WHATEVER THE success of the new administration's economic policies, prosperity will return slowly, if at all, to the communities of the industrial heartland hard hit by the closing of plants in many of our basic industries. Business failure has always been a familiar fact of our wide-open economy -- one study estimates that a firm in business in 1967 had less than a 50 percent chance of surviving until 1976. What is new is the concentration of closings in big, high-paying industries, long the mainstay of the American economy.

Recently, the Labor Department invited plant managers and workers to a meeting to discuss ways of reducing the enormous social and economic costs of major plant closings. All of those invited had been directly involved in relatively "model" closings usually involving large multi-plant firms with strongly unionized work forces.

The conference revealed that most of the reemployment help the workers got came from the companies themselves. What the government provided was mostly simple income maintenance -- basic unemployment insurance (typically at far less than half of previous wages) and, for the lucky, far more generous "trade adjustment" cash benefits. Local public employment services tried to help, but one job-finding effort launched by a private employer revealed that only a small fraction of available openings in the surrounding area were even listed with the public employment service. Virtually no retraining assistance was provided by the government, and as long as unemployment benefits held out -- especially if these were supplimented by employers or by trade benefits -- workers were understandably reluctant to take lower-paying jobs or to sever ties with their communities.

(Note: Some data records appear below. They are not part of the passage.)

PBEsol run on CaFe₂BiO₆ [R3, #146] finished: DOS near E_F (about ±0.4 eV) = 0.474 states/eV per atom, maximum spin magnetic moment on a single atom = 2.606 Bohr magnetons
GW (G0W0@PBEsol) run on CsBH₄ (cesium tetrahydridoborate), (001) thin film, around 14 Å in thickness, indices relative to the ordered structure's axes, outermost H exchanged for Cl finished: calculated E_g^dir = 3.998 eV
GFN1-xTB (tight binding) run on Pt₄SSe₇ [P3m1, #156], antimony on the platinum site (site 4 of 4), substituted fraction x = 1/12 (remark: doubtful: it relaxed to a cell whose proportions differ from the given one's by over 8%) finished: DOS near E_F (about ±0.4 eV) = 0.451 states/eV per atom
sX-LDA run on K3Au3As2 [R-3m] finished: calculated widest DOS gap near the Fermi level E_F = 1.504 eV, calculated gap between the highest occupied and lowest unoccupied levels = 1.504 eV
LDA run on Pb₂RuBiO₆ (001) [P2₁/c, #14], 8.3 Å thick film (remark: not the ground state; doubtful: it includes the strain energy of another functional's geometry) finished: surface energy γ = 0.87 J m⁻²
vdW-DF-C09 run on FeCo₅ [P4/mmm, #123] finished: net magnetization = 1.70 μ_B/atom
HISS run on LiPoO₂Br (001) [P2₁/m, #11], 21.5 Å thick film (remark: doubtful: it includes the strain energy of another functional's geometry) finished: surface energy γ = 0.89 J m⁻²
PBEsol run on YScO₄ (010) [Cm, #8], 7.1 Å thick film finished: surface energy γ = 1.28 J m⁻²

Even in these "best" cases, the economies and morale of communities declined rapidly.

This painful process of adjustment is in sharp contrast to the policies of our major international competitors. In Japan and Germany, government works with companies and unions to provide job retraining, placement and, if necessary, relocation assistance. Active efforts are made to move new industrial activities into areas affected by plant closings. Receipt of relatively generous cash benefits may be tied to the willingness of workers to take the jobs or training offered them.

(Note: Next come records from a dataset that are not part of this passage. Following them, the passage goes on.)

Computed values

When W17O47 (P2/m) is calculated with r²SCAN+U (remark: the magnetic order is undecided), the maximum on-site magnetic moment is 0.62 μB, the μ_0M is 0.02 T, the abs((N_↑ − N_↓)/(N_↑ + N_↓)) at E_F is 7 % and the magnetic energy difference ΔE = E_other − E_FM (lowest-energy other order) is -5 meV per magnetic atom.

When Mg3V2O8 (Cmce) is calculated with r²SCAN+rVV10, the single-particle level of the hole polaron measured from the VBM is 1.66 eV and the self-trapped hole (STH) binding energy is 0.582 eV.

We ran r2SCAN on Li5MgPb3 (P63/mcm) and found that its mass density is 6.13 g/cm3, its energy relative to competing phases is 29 meV per atom, its cohesive energy per atom is 2.32 eV atom⁻¹ and its Fermi-level density of states is 0.32 per eV per atom.

When NiCu8 (P-3m1) is calculated with r2SCAN, the V/N is 11 A^3/atom.

We ran r2SCAN on Ho5Tl3 (I4/mcm) (remark: 4f moments left out) and found that its net spin moment is 0.0 μB/atom.

When the (10-14) surface of ScTiN2 (R-3m) is calculated with r2SCAN, the work function φ is 2.4 eV.

We ran r²SCAN+U on NaFeMo2O8 (C2/c) and found that its V/N is 15 A^3/atom.

When PdGa24B7N32 (P1) is calculated with r2SCAN, the ΔH_f is -0.5 eV atom⁻¹.

When beta-FeSi2 is calculated with r²SCAN+rVV10, the V/N is 12 A^3/atom. When it is measured, the volume is 12.54 Å³/atom (diffraction).

We ran r²SCAN+U on the (2-1-16) surface of MgCdFe2Ti2(PO4)6 (R3) (remark: perhaps lowered by a distortion) and found that its surface energy per unit area is 0.8 J/m².

We ran r2SCAN on the (10-13) surface of C40 NbSi2 (P6422) and found that its surface energy per unit area is 2.3 J/m².

We ran r2SCAN on the (001) surface of parkerite-type Ni3Bi2S2 (spin polarization neglected) and found that its surface energy per unit area is 0.2 J/m².

We ran r2SCAN on KIn7Nb8F48 (R-3) and found that its mass density is 3.41 g/cm3, its energy relative to competing phases is 23 meV per atom and its cohesive energy per atom is 4.77 eV atom⁻¹.

When Mn2Ni (Pnma) is calculated with r²SCAN+rVV10, the K_0 is 121 GPa.

When BiGa26N27 (Fm-3m) is calculated with r²SCANh, the theoretical bandgap is 1.9 eV.

We ran band alignment in G0W0 (on r²SCAN's bands) on the (0001) surface of MoSeS (P-3m1) (remark: about 0.7 eV more on a face of like energy) and found that its IP (G0W0, most stable surface) is 5.29 eV and its depth of the G0W0 quasiparticle conduction band edge below the vacuum level is 4.05 eV.

When PrRhI (P4/nmm) is calculated with r²SCAN+D4, the mass density is 7.02 g/cm3, the energy relative to competing phases is 171 meV per atom and the Fermi-level density of states is 0.24 per eV per atom.

We ran r2SCAN on SrLa8MgSi6O26 (P3) and found that its ΔH_f is -3.5 eV atom⁻¹.

When Y2GaTe (P63/mmc) is calculated with PBEsol, the mass density is 5.77 g/cm3, the energy relative to competing phases is 185 meV per atom and the Fermi-level density of states is 0.59 per eV per atom.

We ran a learned potential on TaNb4C5 (Immm) and found that its energy difference E(lowest other structure found) − E(crystal) with both relaxed by an ML potential instead of DFT is 0.0 meV per atom.

When RbMg(CO3)F (P-62m) is calculated with r2SCAN, the net spin moment is 0.0 μB/atom.

When Y3GaO6 (Cmc21) is calculated with HSE06, the theoretical bandgap is 5.5 eV. In experiments on it, the band gap is 5.49 eV (powder, UV-visible absorption).

When the Be_i defect in MgZn4Te5 (P3m1) is calculated with r²SCAN+rVV10, the relaxation volume of one Be interstitial is 6.4 Å^3 and the total magnetic moment of the cell with one extra Be atom relative to the pristine cell is 0.00 μB.

When Sc4Ge2C (I4/mmm) is calculated with r2SCAN, the rigidity modulus is 68 GPa and the Young's modulus of elasticity is 166 GPa.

As the result of these "positive adjustment" policies, our most successful competitors are finding it less difficult to get public and worker acceptance of necessary industrial change. They are also preserving valuable skills and physical resources usually lost when company plant-closing decisions are made and carried out without consideration of the costs left behind for individuals, communities and, ultimately, the general taxpayer.

In the United States, cooperation among government, business and labor has been almost entirely in the way of resisting change -- propping up dying industries, erecting trade barriers and maintaining the income of the unemployed. Not all change is unavoidable or beneficial. But substantial and continuing movements of labor and capital may be necessary for future prosperity. Economic growth will continue to lag unless some way can be found to make the process of adjustment less frightening and less expensive.